What such thinking ignores is that Chinese neighbors, out of fear of a powerful China unconstrained by an offshore strategic balancer such as the United States, will only grow more afraid of China as it rises, and move closer to the United States.  Good U.S.-China relations rarely confer any real advantage to China in managing its contentious ties with its neighbors.  The only possible exception was the last decade, when China invested enormous efforts in improving ties with the ASEAN and South Korea.  And the results speak for themselves – China had the best relations with most of its neighbors while U.S.-China relations were stable as well.

What this example illustrates – and China’s recent setback in the region shows – is that China must re-pivot its foreign policy by focusing on its neighbors and calming their fears.  Without necessarily downgrading its relationship with the United States, China can alter East Asia’s geopolitical dynamics significantly if it modifies its long-standing grand strategy and make it “befriend near before befriending afar.” 

This strategic adjustment requires, first and foremost, that China resolve its territorial disputes expeditiously.  These festering disputes are antagonizing Japan, Vietnam and India and making them eager partners of a potential anti-China coalition.  The same disputes also raise regional fears about China’s future intentions and have motivated ASEAN, a longtime neutral third party, to join the fray on the side of the United States.
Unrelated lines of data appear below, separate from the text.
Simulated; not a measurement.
{"formula": "Cu3CdTi4O12", "space_group": "Im-3", "property": "electronic permittivity and Born charges", "method": {"name": "HSE06 perturbation theory, with the ions held, on the structure from r²SCAN, in its magnetic order", "program": "dft", "known_error": "In our tests of HSE06 on 15 magnetic insulators, beside four in which it gave no value or didn't finish, the electronic permittivity was typically 6% from the measured one, and no crystal's mean error was much over 10%, except in two compounds of Eu, whose values were 20 and 51% too high."}, "notes": ["The indices and the reflectance, at normal incidence, hold well below the gap and above the vibrations, and the polarisability is by Clausius and Mossotti's relation.", "Tensors have x along a and y in the plane of a and b, and a Born tensor is that of the atom at its site's listed position, with a row for each direction of the field.", "The structure's stability wasn't tested in HSE06.", "The remaining notes are on the crystal's structure and ground state.", "r²SCAN can choose the wrong magnetic order, or give one to a crystal that really has none."], "caution": "Some of these results are doubtful; see the notes after them.", "structure": {"cell": {"a": 7.384}, "sites": [["Cu", "6b", 0, 0.5, 0.5], ["Cd", "2a", 0, 0, 0], ["Ti", "8c", 0.25, 0.25, 0.25], ["O", "24g", 0, 0.1782, 0.3047]], "relaxed_in": "r²SCAN", "starting_structure": "a measured one from the Crystallography Open Database"}, "values": {"electronic_permittivity": 6.01, "refractive_index": 2.45, "principal_refractive_indices": [2.451, 2.451, 2.451], "birefringence": 0.0, "reflectance_below_the_gap": 0.177, "electronic_polarisability_Å3_per_formula_unit": 30.1, "electronic_permittivity_tensor": [[6.01, 0, 0], [0, 6.01, 0], [0, 0, 6.01]], "born_charges_e": [{"site": "Cu", "mean": 2.09, "tensor": [[2.58, 0, 0], [0, 1.27, 0], [0, 0, 2.42]]}, {"site": "Cd", "mean": 2.7}, {"site": "Ti", "mean": 6.58, "tensor": [[6.58, 0.48, -0.25], [-0.25, 6.58, 0.48], [0.48, -0.25, 6.58]]}, {"site": "O", "mean": -2.94, "tensor": [[-4.84, 0, 0], [0, -1.99, 0.19], [0, 0.42, -2.0]]}]}, "ground_state": {"method": "r²SCAN", "program": "dft", "energy_above_hull_meV_per_atom": 32, "magnetic_order": "antiferromagnetic"}, "notes_on_the_results": {"notes": ["Where the gap without exact exchange is narrow or closed, as it is here, HSE06's electronic permittivity can be far off.", "The remaining notes are on the crystal's structure and ground state.", "Without a U, the gap in r²SCAN of a compound with moments on an open d shell can be several times too narrow."]}, "run_times": {"this_property": ["HSE06 single point (40 atoms, 3×3×3 k-mesh, spin-polarised): 66 s on 16 vCPUs (AMD EPYC).", "HSE06 DFPT permittivity and Born charges with their ground state (40 atoms, 3×3×3 k-mesh, spin-polarised): 7.5 min on 32 vCPUs (AMD EPYC).", "Together these used 4.3 vCPU-hours."]}}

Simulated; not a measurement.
{"formula": "Rb6H2ICl3", "space_group": "C2/m", "property": "band gap", "method": {"name": "HSE06, without phonons or spin–orbit coupling, but for the values that name the coupling", "program": "dft"}, "notes": ["HSE06's band edges were sought on its k-mesh, at points where the ground state's bands lie at or near their edges, and where its own levels pointed to a narrower gap. So a place that symmetry doesn't fix is usually taken from those bands, and is only rough.", "The change that spin–orbit coupling makes to the gap is from HSE06 made self-consistent with it.", "Coordinates of k are in the reciprocal axes of the conventional cell."], "structure": {"cell": {"a": 20.168, "b": 4.656, "c": 9.337, "beta": 103.39}, "sites": [["Rb", "4i", 0.1712, 0, 0.5752], ["Rb", "4i", 0.1763, 0, 0.099], ["Rb", "4i", 0.491, 0, 0.7221], ["H", "4i", 0.3273, 0, 0.6566], ["I", "2a", 0, 0, 0], ["Cl", "2c", 0, 0, 0.5], ["Cl", "4i", 0.3385, 0, 0.172]], "relaxed_in": "r²SCAN+rVV10", "starting_structure": "a calculated one from the Alexandria database"}, "values": {"band_gap_eV": 4.41, "gap_type": "indirect", "valence_top_at": "near k = (0, 0.42, 0.5)", "conduction_bottom_at": "zone-boundary point k = (1, 0, −0.5)", "least_direct_gap_eV": 4.49, "least_direct_gap_at": "zone-boundary point k = (1, 0, −0.5)", "band_gap_with_spin_orbit_eV": 4.41, "least_direct_gap_with_spin_orbit_eV": 4.48}, "ground_state": {"method": "r²SCAN+rVV10", "program": "dft", "energy_above_hull_meV_per_atom": 45, "band_gap_eV": 3.76, "band_gap_with_spin_orbit_eV": 3.76, "magnetic_order": "none"}, "notes_on_the_results": {"on_the_method": {"known_error": "In our tests on ten ionic halides to which it gave 4 to 6 eV, HSE06 was 1.1 to 2.6 eV narrower than the measured band gap."}}, "run_times": {"this_property": ["HSE06 single point with band energies, 2 runs (12 atoms): 11 s (10 k-points, bands at 1 k-point) and 22 s (15 k-points, bands at 7 k-points) on 16 vCPUs (Intel Xeon).", "HSE06+SOC single point with band energies (12 atoms, 10 k-points, bands at 1 k-point): 47 s on 16 vCPUs (Intel Xeon).", "Together these used 21 vCPU-minutes."]}}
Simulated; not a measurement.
{"formula": "Nb4Cr2Si5", "space_group": "Ibam", "property": "vacancy", "of": {"defect": "Cr vacancy", "charge": 0}, "method": {"name": "r²SCAN supercell, relaxed in a fixed cell", "program": "dft", "known_error": "In 25 pure metals the vacancy's energy was 0.3 eV from the measured one on average and up to 1.1 eV off; no alloy or metallic compound was checked, and of magnetic compounds only two oxides, whose O vacancies were 0.3 and 0.9 eV too high."}, "notes": ["It is in an antiferromagnetic supercell of 88 atoms that repeats every 9.3 Å.", "In the compound the chemical potential of Cr is at most its element's, and wherever it is lower, the vacancy costs less by as much.", "The remaining notes are on the crystal's structure and ground state.", "r²SCAN puts the magnetic metals Cr, Fe and Co too low in energy beside many of their compounds, so one that has been made can seem unstable, most of all where that element is among its competing phases.", "r²SCAN can give a metal moments that are too large, or that the real one lacks, and can choose the wrong order."], "values": {"formation_energy_with_its_atom_put_in_its_element_eV": 1.34, "the_same_with_no_atom_moved_eV": 1.62, "element_as": "antiferromagnetic bcc Cr (space group Im-3m)", "change_of_net_moment_muB": 2.2}, "structure": {"cell": {"a": 7.912, "b": 16.273, "c": 4.953}, "sites": [["Nb", "8j", 0.1152, 0.1423, 0], ["Nb", "8j", 0.2446, 0.4357, 0], ["Cr", "8g", 0, 0.3065, 0.25], ["Si", "4a", 0, 0, 0.25], ["Si", "8j", 0.0808, 0.5678, 0], ["Si", "8j", 0.2075, 0.7817, 0]], "relaxed_in": "r²SCAN", "starting_structure": "a calculated one from the Materials Project"}, "ground_state": {"method": "r²SCAN", "program": "dft", "energy_above_hull_meV_per_atom": 21, "magnetic_order": "antiferromagnetic"}, "notes_on_the_results": {"notes": ["Relaxing moves the nearest atoms: 6 Si by 0.02 to 0.16 Å inwards; 2 Cr by 0.03 Å inwards.", "A learned potential (PET-OMat) gave DFT its first guess, and found no other low minimum by pushing the atoms around this vacancy."]}, "run_times": {"this_property": ["The learned potential PET-OMat, relaxations of a supercell with a vacancy (87 atoms, 1 defect position): 37 s on 16 vCPUs (AMD EPYC).", "r²SCAN relaxation in a fixed cell, 2 runs (18 k-points, spin-polarised): 3.5 min (88 atoms, 4 steps) and 8.3 min (87 atoms, 5 steps) on 16 vCPUs (Intel Xeon).", "r²SCAN single point, 4 runs (spin-polarised): from 34 s (44 atoms, 36 k-points) to 9.5 min (87 atoms, 108 k-points) on 16 vCPUs (Intel Xeon), summing to 15 min.", "Together these used 7.3 vCPU-hours.", "Its runs, timed or not, include those on the perfect crystal, but not any shared ones behind its element's energy."]}}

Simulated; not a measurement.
{"formula": "Y4Si2O7S3", "space_group": "I4_1/amd", "property": "surface energy and band edges", "of": {"face": "(1 0 1)", "termination": "half a plane of S, with Si at 0.26 Å beneath it as cut"}, "method": {"name": "r²SCAN on a slab, with HSE06 for the band edges that are marked so", "program": "dft", "known_error": "In our tests on ten faces, ionisation energies were on average 0.4 eV off in HSE06 and 0.8 in r²SCAN, and up to 1.1 and 1.7 too low (MgO), and seven faces' affinities 0.3 and 0.4 eV off on average, and up to 0.9 and 1.2; the surface energy is untested."}, "notes": ["The cut leaves half of one plane on each side, and a face that ends in a whole plane can have very different values.", "The cut breaks 11.5 Y–S (2.77 to 3.34 Å), 3.8 Y–O (2.53 Å) and 1.9 Si–O (1.64 Å) bonds per nm², for the two new faces together.", "The slab is bare and stoichiometric. A learned potential (PET-OMat) chose its cut and starting positions, from which r²SCAN relaxed it, with its middle held. A reconstruction may have been missed.", "The remaining notes are on the crystal's structure and ground state.", "The gap in r²SCAN is typically 20 to 30% too narrow, by our tests."], "values": {"surface_energy_J_per_m2": 0.96, "ionisation_energy_eV": 5.75, "electron_affinity_eV": 2.78, "ionisation_energy_hse06_eV": 6.13, "electron_affinity_hse06_eV": 2.61, "gap_at_face_eV": 2.97, "tensile_surface_stress_averaged_over_directions_N_per_m": 0.8, "outer_atoms_move_out_from_slab_middle_A": {"S": -0.12}}, "structure": {"origin_choice": 2, "cell": {"a": 11.674, "c": 13.638}, "sites": [["Y", "16g", 0.1718, 0.4218, 0.875], ["Y", "16h", 0, 0.0136, 0.3409], ["Si", "16h", 0, 0.1249, 0.0961], ["O", "8e", 0, 0.25, 0.1482], ["O", "16h", 0, 0.0178, 0.1738], ["O", "32i", 0.1224, 0.1089, 0.0415], ["S", "4a", 0, 0.75, 0.125], ["S", "4b", 0, 0.25, 0.375], ["S", "16f", 0.3535, 0, 0]], "relaxed_in": "r²SCAN", "starting_structure": "a measured one from the Crystallography Open Database", "slab": {"atoms": 192, "thickness_A": 26.6, "surface_cell": {"a": 10.71, "b": 10.71, "gamma": 66.1}}}, "ground_state": {"method": "r²SCAN", "program": "dft", "energy_above_hull_meV_per_atom": 0, "magnetic_order": "none"}, "run_times": {"this_property": ["The learned potential PET-OMat, first guess at the structure, which DFT may not use (64 atoms): 15 s on 4 vCPUs (AMD EPYC).", "The learned potential PET-OMat, screening and relaxations of candidate slabs, 5 runs: from 10 s (at most 128 atoms) to 29 min (at most 200 atoms, 6 faces) on 16 vCPUs, summing to 68 min.", "r²SCAN relaxation in a fixed cell, 7 runs (cell with vacuum): from 59 s (128 atoms, 4 k-points, 7 steps) to 6.0 min (320 atoms, 2 k-points, 9 steps) on 16 vCPUs (AMD EPYC), summing to 18 min.", "r²SCAN single point, 10 runs: from 18 s (64 atoms, 20 k-points) to 8.7 min (320 atoms, 4 k-points, cell with vacuum) on 16 vCPUs, summing to 19 min.", "r²SCAN single point, 2 runs (64 atoms): 25 s (16 k-points) and 33 s (12 k-points) on 4 vCPUs (AMD EPYC).", "r²SCAN single point with band energies, 4 runs: from 10 s (64 atoms, 16 k-points, bands at 1 k-point) to 9.8 min (320 atoms, 4 k-points, bands at 14 k-points, cell with vacuum) on 16 vCPUs, summing to 16 min.", "r²SCAN single point with band energies (64 atoms, 2×2×2 k-mesh, bands at 1 k-point): 24 s on 4 vCPUs (AMD EPYC).", "HSE06 single point with band energies (64 atoms, 16 k-points, bands at 1 k-point): 53 s on 32 vCPUs (AMD EPYC).", "HSE06 single point, 2 runs (128 atoms, 4 k-points, cell with vacuum): 3.9 to 6.3 min each on 16 vCPUs (AMD EPYC).", "Together these used 36 vCPU-hours.", "These runs were for 4 cuts of its faces together."]}}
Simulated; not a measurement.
{"formula": "WN", "space_group": "P-6m2", "property": "vacancy", "of": {"defect": "N vacancy", "charge": 0}, "method": {"name": "r²SCAN supercell, relaxed in a fixed cell", "program": "dft", "known_error": "In 25 pure metals the vacancy's energy was 0.3 eV from the measured one on average and up to 1.1 eV off; no alloy or metallic compound was checked, and of magnetic compounds only two oxides, whose O vacancies were 0.3 and 0.9 eV too high."}, "notes": ["It is in a supercell of 64 atoms that repeats every 9.5 Å.", "The values leave out spin–orbit coupling.", "The remaining notes are on the crystal's structure and ground state.", "A real form can lie above another if it is made at high pressure or temperature. DFT can also misrank two forms, as r²SCAN puts rutile above anatase, and hcp Co above bcc."], "values": {"formation_energy_with_its_atom_put_in_its_element_eV": -0.36, "the_same_with_no_atom_moved_eV": -0.17, "element_as": "N₂ molecules", "change_of_net_moment_muB": 0.0}, "structure": {"cell": {"a": 2.852, "c": 2.891}, "sites": [["W", "1a", 0, 0, 0], ["N", "1d", "1/3", "2/3", 0.5]], "relaxed_in": "r²SCAN", "starting_structure": "a calculated one from the Materials Project"}, "ground_state": {"method": "r²SCAN", "program": "dft", "energy_above_hull_meV_per_atom": 326, "magnetic_order": "none"}, "notes_on_the_results": {"notes": ["Since its energy is below zero, the perfect crystal would give up some N to the element.", "Relaxing moves the nearest atoms: 6 W by 0.05 Å inwards on average.", "A learned potential (PET-OMat) gave DFT its first guess, and found no other low minimum by pushing the atoms around this vacancy.", "The remaining notes are on the crystal's structure and ground state.", "The crystal lies 326 meV per atom above another structure of this formula, one from OQMD in space group Pm-3m."]}, "run_times": {"this_property": ["The learned potential PET-OMat, relaxations of a supercell with a vacancy (63 atoms, 1 defect position): 24 s on 16 vCPUs (AMD EPYC).", "r²SCAN relaxation in a fixed cell, 2 runs (3×3×3 k-mesh): 2.2 min (63 atoms, 7 steps) and 3.0 min (64 atoms, 4 steps) on 16 vCPUs (AMD EPYC).", "r²SCAN single point, 4 runs (63 atoms): from 36 s (3×3×3 k-mesh) to 3.3 min (6×6×6 k-mesh) on 16 vCPUs (AMD EPYC), summing to 7.0 min.", "r²SCAN single point, 2 runs (2 atoms): 4 s (864 k-points) and 28 s (6,912 k-points) on 4 vCPUs (AMD EPYC).", "Together these used 3.4 vCPU-hours.", "Its runs, timed or not, include those on the perfect crystal, but not any shared ones behind its element's energy."]}}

Another crucial step China needs to take quickly is to become more proactive on security issues.  This can be accomplished by more high-level and more substantive engagement by the Chinese military in regional security dialogue, greater military transparency, moderation in its military modernization program, more frequent exchanges between the Chinese military and its counterparts in the region, and experimental regional initiatives to maintain collective security (such as maritime security and humanitarian relief). 

Such measures of strategic reassurance may not dispel East Asia’s fears of China overnight, but they will go a long way toward demonstrating, through action and commitments, that China has a new grand strategy that ties China’s security inseparably with that of its neighbors.

As for the U.S.-China strategic competition, Beijing’s adjustment in its regional strategy, peaceful, multilateral, and constructive, will unlikely intensify its structural rivalry with Washington.  Instead, as the United States is also a Pacific power, China’s new Asian strategy will reduce potential points of friction with the United States and create several multilateral venues where China and the United States can manage their competition more effectively.

Of course, whether a one party regime known for its political paranoia can pull off a feat of such strategic dexterity and sophistication is anybody’s guess.  It’s up to Beijing to prove its skeptics wrong.